▶ _Task goal_
Using the text about the 12 Steps, answer these questions.
1. Over what does the first step admit powerlessness?
2. According to step 9, when should direct amends not be made to people?
3. Which chapter of the Big Book is titled "How it works"?

▶ _Passage for review_
The 12 Steps – Why?

The 12 Steps illustrated and explained
The 12 Steps

1. We admitted we were powerless over alcohol – that our lives had become unmanageable.

2. Came  to believe that a Power greater than ourselves could restore us to sanity.

3. Made a decision to turn our will and our lives over to the care of God as we understood Him.

4. Made a searching and fearless moral inventory of ourselves.

5. Admitted to God, to ourselves, and to another human being the exact nature of our wrongs.

6. Were entirely ready to have God remove all these defects of character.

7. Humbly asked Him to remove our shortcomings.

8. Made a list of all persons we had harmed, and became willing to make amends to them all.

9. Made direct amends to such people wherever possible, except when to do so would injure them or others.

10. Continued to take personal inventory and when we were wrong promptly admitted it.

11. Sought through prayer and meditation to improve our conscious contact with God as we understood Him, praying only for knowledge of His will for us and the power to carry that out.

12. Having had a spiritual awakening as THE result of THESE steps, we tried to carry THIS message to alcoholics, and to practice these principles in all our affairs.

The 12 Steps is The Path To Recovery
The 12 Steps is The Path To Recovery

At the top of page 58, Big Book, Bill W., wrote: “Rarely have we seen a person fail who has thoroughly followed out path.

How many times have you read the beginning sentence, of Chapter 5, ‘How it works’ – and spent much time contemplating what it actually means?  We hear it read, or we have been the one to read it – in the majority of meetings that we’ve attended, where they begin by reading a portion of Chapter 5, How it works.

▶ _Dataset records_
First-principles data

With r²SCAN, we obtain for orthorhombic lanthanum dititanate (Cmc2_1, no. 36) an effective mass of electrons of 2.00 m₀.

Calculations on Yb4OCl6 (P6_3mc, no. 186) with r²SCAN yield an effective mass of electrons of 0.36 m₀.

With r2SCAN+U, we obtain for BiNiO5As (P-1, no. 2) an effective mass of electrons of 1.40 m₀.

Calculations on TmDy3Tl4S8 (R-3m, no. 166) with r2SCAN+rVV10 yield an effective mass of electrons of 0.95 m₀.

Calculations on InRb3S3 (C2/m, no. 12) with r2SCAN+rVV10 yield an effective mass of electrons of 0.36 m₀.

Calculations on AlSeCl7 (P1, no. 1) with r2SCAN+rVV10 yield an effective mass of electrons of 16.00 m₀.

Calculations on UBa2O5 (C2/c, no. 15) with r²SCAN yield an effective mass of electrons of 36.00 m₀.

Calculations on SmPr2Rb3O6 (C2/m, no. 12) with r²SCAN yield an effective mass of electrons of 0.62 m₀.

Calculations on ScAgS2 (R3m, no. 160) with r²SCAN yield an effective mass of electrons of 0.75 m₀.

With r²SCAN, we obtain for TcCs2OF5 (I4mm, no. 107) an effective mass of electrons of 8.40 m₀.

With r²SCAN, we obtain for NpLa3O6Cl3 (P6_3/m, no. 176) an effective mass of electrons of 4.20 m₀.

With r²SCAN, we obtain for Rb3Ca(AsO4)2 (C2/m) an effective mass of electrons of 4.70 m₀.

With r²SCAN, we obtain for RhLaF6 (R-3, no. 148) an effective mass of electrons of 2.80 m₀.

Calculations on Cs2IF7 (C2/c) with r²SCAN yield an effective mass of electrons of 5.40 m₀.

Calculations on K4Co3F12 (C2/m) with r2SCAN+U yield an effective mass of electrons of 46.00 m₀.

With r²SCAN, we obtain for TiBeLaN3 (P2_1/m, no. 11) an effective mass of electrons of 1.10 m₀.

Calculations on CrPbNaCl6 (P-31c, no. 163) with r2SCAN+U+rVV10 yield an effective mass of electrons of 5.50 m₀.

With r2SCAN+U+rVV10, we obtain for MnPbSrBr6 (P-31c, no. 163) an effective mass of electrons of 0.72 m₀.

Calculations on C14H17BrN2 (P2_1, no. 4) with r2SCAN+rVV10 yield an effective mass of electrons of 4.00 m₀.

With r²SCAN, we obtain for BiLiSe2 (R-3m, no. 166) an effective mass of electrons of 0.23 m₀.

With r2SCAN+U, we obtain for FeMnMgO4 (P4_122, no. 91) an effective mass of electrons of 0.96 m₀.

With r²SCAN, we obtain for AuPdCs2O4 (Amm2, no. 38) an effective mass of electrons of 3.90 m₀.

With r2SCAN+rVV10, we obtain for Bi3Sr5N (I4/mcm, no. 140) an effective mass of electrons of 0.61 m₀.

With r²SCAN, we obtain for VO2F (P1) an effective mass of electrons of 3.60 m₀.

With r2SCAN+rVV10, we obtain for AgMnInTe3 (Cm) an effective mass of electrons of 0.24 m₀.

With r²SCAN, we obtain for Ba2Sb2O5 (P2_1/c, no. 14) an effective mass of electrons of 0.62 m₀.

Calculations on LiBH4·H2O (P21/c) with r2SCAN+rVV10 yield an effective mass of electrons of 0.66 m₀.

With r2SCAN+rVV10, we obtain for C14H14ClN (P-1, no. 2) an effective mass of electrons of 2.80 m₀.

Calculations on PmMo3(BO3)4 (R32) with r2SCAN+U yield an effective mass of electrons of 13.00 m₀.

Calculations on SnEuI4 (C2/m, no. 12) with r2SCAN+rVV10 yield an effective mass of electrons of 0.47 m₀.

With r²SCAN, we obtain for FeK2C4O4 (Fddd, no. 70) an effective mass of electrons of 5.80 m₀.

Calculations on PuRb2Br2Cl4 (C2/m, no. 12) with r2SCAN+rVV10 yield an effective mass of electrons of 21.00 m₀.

▶ _Answer to this task_
1. Alcohol.
2. When to do so would injure them or others.
3. Chapter 5.